Carl McQuay (at lectern) is charged with correcting Arcadia property and zoning code violations.

The hearing is like a funeral, with dimmed lighting and scattered mourners. But the “departed” today at Arcadia city hall have been ticketed for violating city codes. Because they haven’t corrected the things for which they’ve been cited, they’re called before a judge, or special master, an out-of-town lawyer hearing these cases in administrative chambers.

The handful of violators at this Thursday hearing are glum, one of them furious, raging anywhere her frustrations can be exercised … or exorcised.

Welcome to the monthly special master hearing in Arcadia, where locals ticketed for such things as junked yards to illegal placement of trees will have the matter heard, sometimes argue their cases, mostly walk off with small fines or time to fix the problems.

Last Thursday’s code hearing was before William Nielander, the Lake Placid lawyer whose role as umpire is listening to the city and those cited for code infractions. As special master he decides, hoping for corrections without over-burdening the violator, it seemed during the 90-minute hearing.

Carl McQuay is Arcadia’s code enforcement officer issuing violations for maintenance rules or operating outside zoning. City Clerk Penny Delaney keeps minutes of today’s hearing.

The first man on the 10 a.m. docket has rental property on which the tenant operates an improperly zoned repair shop. The matter moves quickly, as the property owner agrees to conditions Nielander has set, including removing a sign soliciting customers for improper repairs. The sign will be gone in an hour, the man assures him.

The next matter is the outraged woman. Her father parks his car on the sidewalk, blocking the right of way, according to McQuay. The outraged woman is the man’s daughter and she tells Nielander that McQuay targets the family for harassment. The father, she said, “is pissed.” That matter is pushed back, as Nielander moves forward.

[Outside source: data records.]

formula  space group  system  theory  remark  result
K2O4U  I4/mmm  Sr_{K} center  ML-r2SCAN with HSE06 band edges  further charges may be stable  trap level E_t − E_v (+/0) 2.92 eV
crystalline V3Zr on top of Al2O3  -  -  ML-r²SCAN  a learned potential made the glass; this method failed a lab check  effective work function 3.57 eV
amorphous Nb2O5-Ta2O5-Al2O3 (molar ratio 65:30:5)  -  -  ML-r²SCAN  a learned potential made the glass  dielectric constant κ (static) 20.8
(11-2) BiC2KO6 surface  C2/c  -  ML-r²SCAN  -  E_surf 0.28 J/m2
monolayer PtTe2 on As(0001)  -  -  ML-r2SCAN+rVV10  -  unrelaxed work of separation W_sep 0.30 J/m2
Ba2La2Mg2O12TiW  P-3m1  -  ML-r²SCAN  -  hole effective mass 2.48 m₀
(10-10) CoNb3 surface  P63/mmc  -  an ML model of the study of adsorption in HSE06 (starting from r2SCAN's structures)  -  E_ads(H) from HSE06 -1.08 eV
two-layer BaSb2F12 slab  -  -  ML-r2SCAN+rVV10  this method failed a lab check  work of separation 0.284 J/m2
amorphous Si34Ge22Sb22Te22  -  -  ML-r2SCAN+rVV10  a learned potential made the glass  mass density ρ_m 4.83 g cm⁻³
Ca2PdGe  Amm2  -  ML-r²SCAN  -  bare plasma frequency ω_pl 3.48 eV
Zn4Ta2O9  Pbcn  -  ML-r²SCAN  -  hole effective mass 2.49 m₀
SiC  P3m1  N on C's site  ML-r2SCAN with HSE06 band edges  further charges may be stable  trap level E_t − E_v (0/-) 3.09 eV
CrLa9Na3Te8Y3  Immm  -  ML-HSE  -  predicted band gap 0.00 eV
Ag2As2K3Na  Pm  -  ML-HSE  -  predicted band gap 1.58 eV
CdP2  P41212  -  ML-r2SCANh  -  electronic part of the relative permittivity (ε_el) 8.2
(0001) B10BiSc7Sn2 surface  P3m1  -  ML-r²SCAN  -  E_surf 0.27 J/m2
MoO6Sr2Tl  P21/c  -  ML-HSE  -  predicted band gap 1.14 eV
β-Al0.5In0.25Ga1.25O3/β-AlGa0.75In0.25O3 interface grown on β-In0.25Ga1.75O3(001)  -  -  an ML model of a dielectric-dependent hybrid + spin-orbit coupling  this method failed a lab check  valence-band edge of β-Al0.5In0.25Ga1.25O3 above that of β-AlIn0.25Ga0.75O3 0.21 eV
α-Pa(110) on a zinc-blende ZnTe(110) substrate  -  -  ML-r2SCAN+rVV10 with HSE06 band edges  this method failed a lab check  n-type barrier height 0.77 eV
O6SSr3  Cmc21  -  ML-r²SCAN  -  low-frequency dielectric constant 9.5
CaH4Zn  Cmcm  -  ML-r²SCAN  -  predicted band gap 3.36 eV
crystalline Hf3YN4 on amorphous Al2O3  -  -  ML-r²SCAN  a learned potential made the glass  unrelaxed work of separation 1.31 J/m2
film of TaRh3 on CdTe(001)  -  -  ML-r2SCAN with HSE06 band edges  this method failed a lab check  n-type barrier height 0.60 eV
CsNbS6TeZr  C2/c  -  ML-HSE  -  electronic part of the relative permittivity (ε_el) 6.10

Neural-network predictions (not calculations):

ML-r2SCAN+rVV10 gives the Ti-terminated Ti2SC(0001)/Zn(0001) interface (remark: this method failed a lab check) an effective work of adhesion min(W_sep, 2γ_metal) of 1.14 J m⁻². ML-r2SCAN+rVV10 gives the LaB6(111)/Ga(010) interface (remark: this method failed a lab check) an effective work of adhesion min(W_sep, 2γ_metal) of 1.36 J m⁻². ML-r2SCAN+rVV10 gives CoAl(110) on Ta-ended Ta2B(001) (CuAl2 structure) (remark: this method failed a lab check) an effective work of adhesion min(W_sep, 2γ_metal) of 4.76 J m⁻². ML-r2SCAN+rVV10 gives the BP(110)/Ba(110) interface (remark: this method failed a lab check) an effective work of adhesion min(W_sep, 2γ_metal) of 0.81 J m⁻². ML-r2SCAN+rVV10 gives Ir(001) on RhSi(110) (FeSi structure) (remark: this method failed a lab check) an effective work of adhesion min(W_sep, 2γ_metal) of 4.42 J m⁻². ML-r2SCAN+rVV10 predicts that TiN(001) on LiAlO2(100) (γ-LiAlO2 structure) (remark: this method failed a lab check) has an effective work of adhesion min(W_sep, 2γ_metal) of 0.72 J m⁻². ML-r2SCAN+rVV10 predicts that K(110) on SiO2(001) (α-cristobalite structure) (remark: this method failed a lab check) has an effective work of adhesion min(W_sep, 2γ_metal) of 0.305 J m⁻². ML-r2SCAN+rVV10 gives Ta(110) on KTaO3(110) (cubic perovskite structure) (remark: this method failed a lab check) an effective work of adhesion min(W_sep, 2γ_metal) of 2.00 J m⁻².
Neural-network predictions for possibly hypothetical materials (not first-principles results).

Compound  Space group  Method  Valence band DOS mass [m₀]
Pb2CrAlF14  C2/c, no. 15  ML-r2SCAN  15.3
Crystal	Symmetry	Method	Cohesive energy Ec including the spin-orbit interaction [eV/atom]
Sc3Ge2S	P-3m1	ML-r2SCAN+rVV10	5.19
CaAgInSn	I4/mmm	ML-r2SCAN	2.95
K2NbCl6	P4/mnc	ML-r2SCAN+rVV10	3.77
WRh2Ir3	P4/mmm	ML-r2SCAN	6.38
GeTe3	P4/nmm	ML-r2SCAN+rVV10	2.57
Ca8Pd2Ir3	Cmmm	ML-r2SCAN	3.76
TiZnRhPt	Pmmm	ML-r2SCAN	4.95
Ag5Au6Ge	Immm	ML-r2SCAN	3.30
MgAgMoIr4Au	Cm	ML-r2SCAN	5.09
Tl3UNp2Te6	C2/m	ML-r2SCAN+rVV10	3.64
Mg5V2Mo3Pt30	I-42m	ML-r2SCAN	5.25
CaLiTeBr	R-3m	ML-r2SCAN+rVV10	3.62
Ba3MnRe2Ir9	P63/mmc	ML-r2SCAN	5.74
BiPdGe	R-3m	ML-r2SCAN	3.37
LiMgAl2	Fm-3m	ML-r2SCAN	2.70
Sc5RhIr4	P4/mmm	ML-r2SCAN	6.22
Na4BiCsO6	C2	ML-r2SCAN	3.29
Mg3IrZn8	R3m	ML-r2SCAN	2.16
Ba9Sr3Zr6Ti6O29	P2/m	ML-r2SCAN	6.41
VIrPdPt9	P-3m1	ML-r2SCAN	5.32
Ti2NbIr2CuAl2	P1	ML-r2SCAN	5.69
MoAu11Sn	C2/m	ML-r2SCAN	3.65
VAg2Au8	P-1	ML-r2SCAN	3.62
Au2AgSb	P21/c	ML-r2SCAN	3.13
Y5In2O2	Cmce	ML-r2SCAN	5.10
Tl4Sn5S12	P-1	ML-r2SCAN+rVV10	3.37
Ag12Rh3Sb	I-42m	ML-r2SCAN	3.25
SnMnIO6	P42nm	ML-r2SCAN	3.94
Ir2TaSn	P4/mmm	ML-r2SCAN	6.24
Sc3PtCu2	P-3m1	ML-r2SCAN	4.83
Ti4CoCu	P4/m	ML-r2SCAN	4.69
K3SiPo3	C2/c	ML-r2SCAN+rVV10	2.49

ML-r²SCAN+rVV10 predicts that P$_3$H$_{25}$C$_{23}$Br$_6$O$_8$ in R3 has a compression modulus of 11 GPa.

Next up is another man cited for a shabby home in a historic district. He has health problems and promised to make the repairs, or to “do the best I can,” he said, and is given a timeline or face tougher consequences. Another man parks a dump truck at his home. A daughter interprets for him; he washes the vehicle there, she tells Nielander. “Tell him there’s an ordinance” prohibiting such activities, Nielander tells the daughter. Ultimately, the man agrees.

Another woman has been cited for placing trees at her home in the city’s right of way, or easement. She had been before Nielander on a different violation involving the same trees, but Nielander had dismissed that. McQuay would cite other violations—exotic/invasive plants and utility infractions—for the same trees. Ultimately, Nielander gave the woman 60 days to move the trees from beyond the utility easement … or to remove them. Her presentation seemed to amuse him.

About an hour into the hearing the outraged woman returned. McQuay listed the violation, as the woman insisted that no cash for a gate and his poor health prompted her father to park on the sidewalk at home. Her rage gathers steam. The room is still. Nielander steps in, finally, informs the woman that “yelling doesn’t help.” Ultimately, the sides agreed to a cooling period. And if the car is moved, McQuay promises the city may waive $2,500 in pending fines for code violations. “He’s giving you options,” Nielander tells the woman, encouraging cooperation. He gavels the hearing closed.

McQuay days later in his white truck with smoked windows had cruised by the father’s home. And the car was moved from the sidewalk and parked in the yard.